To emphasise or make an accent on certain syllables in a word or certain words in a sentence.
We explain Word Stress (placed on a syllable inside a word) and Sentence Stress (placed on words within a sentence).
Word Stress is the accent given to a syllable in a word. The stressed syllable is emphasized, it sounds stronger than the others.
Each word has its Stress pattern. It depends on how many syllables the word has, some words are stressed on the first syllable, some on the second, the third, etc.
Take three words: politics, political and politician. They have different sounds because they have different stressed syllables (we will mark them in Capital Letters).
Capital letters (indicate stressed syllable).
Dots (indicate syllabification).
There are certain rules, each word has only one Main Stress (or Primary Stress). If there is another stressed syllable, it is called Secondary Stress.
In Dictionaries, you will find them like this: Politician/ˌpɒl.ɪˈtɪʃ.ən/ In this case, the stressed syllable starts in T, so it has the high accent mark indicating the Main Stress. The syllable PO has Secondary Stress, so it has a low accent mark.
Remember that the stressed syllable is pronounced more forcefully than the others, so the Secondary Stress is like a "half" stress between the strong and long Main Stress and no Stress at all.
The syllables that are not stressed are weaker, they are pronounced quickly since they are not as important as the stressed syllable.
Main Stress affects only the vowel sound and not the consonants, so the vowel in a stressed syllable gets its full vowel sound.

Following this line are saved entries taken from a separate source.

Q: What does r2SCAN+U give for monoclinic FeTiF6 [C2, No. 5]?
A: The average Bader volume of Fe is 9.7 Å^3, the average Bader volume of Ti is 6.5 Å^3 and the average Bader volume of F is 14.2 Å^3.

Q: What does DFT (r2SCAN) give for hexagonal Co13Rh3 [P-6m2, No. 187]?
A: The average Bader volume of Co is 10.7 Å^3 and the average Bader volume of Rh is 15.0 Å^3.

Q: What does DFT (r2SCAN) give for rhombohedral BaIn2Sn9 [R-3m, No. 166]?
A: The average Bader volume of Ba is 31.5 Å^3, the average Bader volume of In is 31.3 Å^3 and the average Bader volume of Sn is 30.4 Å^3.

Task: estimate the r2SCAN+rVV10 result for Tl2MgTe2 [Ibam].
Answer: average Bader volume of Tl 34.1 Å^3, average Bader volume of Mg 6.9 Å^3 and average Bader volume of Te 48.4 Å^3

Q: What does r2SCAN+rVV10 give for CsCeAgS3 [Cmcm]?
A: The average Bader volume of Cs is 36.4 Å^3, the average Bader volume of Ag is 19.6 Å^3, the average Bader volume of Ce is 18.4 Å^3 and the average Bader volume of S is 30.1 Å^3.

Task: estimate the DFT (r2SCAN) result for La2InSn8 [P4/mmm].
Answer: average Bader volume of La 23.1 Å^3, average Bader volume of In 28.4 Å^3 and average Bader volume of Sn 30.4 Å^3

Task: estimate the DFT (r2SCAN) result for monoclinic Y4CoSe3 [P2/c, No. 13].
Answer: average Bader volume of Y 16.4 Å^3, average Bader volume of Co 30.1 Å^3 and average Bader volume of Se 32.6 Å^3

Q: What does r2SCAN+rVV10 give for orthorhombic Al3S3I [Pnma, No. 62]?
A: The average Bader volume of Al is 6.9 Å^3, the average Bader volume of S is 33.8 Å^3 and the average Bader volume of I is 48.3 Å^3.

Q: What does DFT (r2SCAN) give for SrMg2InSn [I4mm]?
A: The average Bader volume of Sr is 22.2 Å^3, the average Bader volume of Mg is 9.0 Å^3, the average Bader volume of In is 48.8 Å^3 and the average Bader volume of Sn is 50.8 Å^3.

Q: What does r2SCAN+rVV10 give for monoclinic La6C2N [C2/m, No. 12]?
A: The average Bader volume of La is 32.1 Å^3, the average Bader volume of C is 17.8 Å^3 and the average Bader volume of N is 14.7 Å^3.

Q: What does r2SCAN+rVV10 give for C10H26Cl2N6NiO8 [P-1]?
A: The average Bader volume of N is 13.6 Å^3, the average Bader volume of H is 3.8 Å^3, the average Bader volume of Ni is 8.8 Å^3, the average Bader volume of C is 7.8 Å^3, the average Bader volume of O is 17.0 Å^3 and the average Bader volume of Cl is 34.5 Å^3.

Task: estimate the r2SCAN+U result for monoclinic Mn3Ti5O16 [Cm, No. 8].
Answer: average Bader volume of Mn 6.8 Å^3, average Bader volume of Ti 6.8 Å^3 and average Bader volume of O 12.9 Å^3

Q: What does DFT (r2SCAN) give for Hf8Pd3Ag [P4/mmm]?
A: The average Bader volume of Hf is 17.5 Å^3, the average Bader volume of Pd is 22.3 Å^3 and the average Bader volume of Ag is 23.2 Å^3.

Q: What does DFT (r2SCAN) give for tetragonal Ta4CrRu3 [P4/mmm, No. 123]?
A: The average Bader volume of Ta is 14.1 Å^3, the average Bader volume of Cr is 12.7 Å^3 and the average Bader volume of Ru is 18.1 Å^3.

Q: What does DFT (r2SCAN) give for trigonal Sr2PdAl6 [P-3m1, No. 164]?
A: The average Bader volume of Sr is 18.8 Å^3, the average Bader volume of Pd is 30.1 Å^3 and the average Bader volume of Al is 20.5 Å^3.

Q: What does DFT (r2SCAN) give for monoclinic Ca3P14 [P21/c, No. 14]?
A: The average Bader volume of Ca is 15.2 Å^3 and the average Bader volume of P is 24.4 Å^3.

Task: estimate the DFT (r2SCAN) result for Zr2Pd9Ag [P4/mmm].
Answer: average Bader volume of Zr 12.3 Å^3, average Bader volume of Pd 16.7 Å^3 and average Bader volume of Ag 15.7 Å^3

Q: What does r2SCAN+rVV10 give for C7H4O3S [P21/c]?
A: The average Bader volume of C is 9.2 Å^3, the average Bader volume of H is 5.1 Å^3, the average Bader volume of O is 16.5 Å^3 and the average Bader volume of S is 24.4 Å^3.

Q: What does DFT (r2SCAN) give for rhombohedral Cu2ZnO4 [R3m, No. 160]?
A: The average Bader volume of Cu is 8.3 Å^3, the average Bader volume of Zn is 9.2 Å^3 and the average Bader volume of O is 11.3 Å^3.

Task: estimate the r2SCAN+rVV10 result for monoclinic La4GeP2S [P2/m, No. 10].
Answer: average Bader volume of La 22.9 Å^3, average Bader volume of Ge 35.3 Å^3, average Bader volume of P 32.6 Å^3 and average Bader volume of S 30.5 Å^3

Q: What does r2SCAN+rVV10 give for RbKSnCl4 [I4mm]?
A: The average Bader volume of Rb is 31.4 Å^3, the average Bader volume of K is 24.4 Å^3, the average Bader volume of Sn is 20.4 Å^3 and the average Bader volume of Cl is 37.4 Å^3.

Q: What does r2SCAN+U give for monoclinic AcCo4O8 [C2/m, No. 12]?
A: The average Bader volume of Co is 7.0 Å^3, the average Bader volume of Ac is 25.2 Å^3 and the average Bader volume of O is 13.0 Å^3.

Q: What does DFT (r2SCAN) give for SrCdGe [Pnma]?
A: The average Bader volume of Sr is 20.1 Å^3, the average Bader volume of Cd is 24.8 Å^3 and the average Bader volume of Ge is 31.9 Å^3.

Q: What does DFT (r2SCAN) give for monoclinic La3Pd3Ag [C2/m, No. 12]?
A: The average Bader volume of La is 23.7 Å^3, the average Bader volume of Pd is 26.7 Å^3 and the average Bader volume of Ag is 22.3 Å^3.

The vowel in an unstressed syllable is shortened and sometimes, it is pronounced as a schwa /ə/.
If you focus on the stressed syllables when speaking and listening, you will improve your pronunciation and comprehension.
Sentence Stress is the accent given to some words in a sentence. It is like the "music" of the spoken language since it gives rhythm to the sentence.
Some words are stressed, they are pronounced more forcefully than the others, which are weaker.
Sentence Stress (or Prominence) is chosen by the speaker. It depends on the meaning of the message or the importance that the speaker wants to attribute to the chosen words.
Take the following examples: (We use Capital Letters to indicate which word is stressed).
Bart lived in CANADA (where he used to live is the most important info of the message).
BART lived in Canada (the person who lived in Canada is the most important info).
As you can see, Sentence Stress is used by the speaker to give Prominence to some words, implying that they are more important than the others and changing the meaning of the message.
Within sentences, there are Content and Structure words. Content words are the important words that carry the meaning of the sentence, if we leave them out, the sentence loses its sense. So, Content words (verbs, nouns, adjectives and adverbs) are stressed.
Structure words are not stressed, they give structure to the sentence and make it grammatically correct but, if we leave them out of the sentence, it still makes sense.
If you remove the structure words from a sentence, you will probably still understand its meaning.
...SOLD...HOUSE ... MOVED ... ENGLAND
If you remove the content words from a sentence, you will not understand it.
I.... my, I've.....to.
Sentence stress (or Prominence) is key for speaking and understanding English. Remember that Sentence Stress depends on the context and is closely related to the meaning.
This is MY car. (Indicating that the car belongs to me).
THIS is my car. (Meaning that my car is this one and not any other).
I have bought TWO tickets. (Marking the amount).
I have bought two TICKETS. (I bought tickets, not other thing).
TOM is my best friend. (Meaning that Tom, not another person, is my best friend).
I didn't see YOU. (Meaning that I might have seen another person).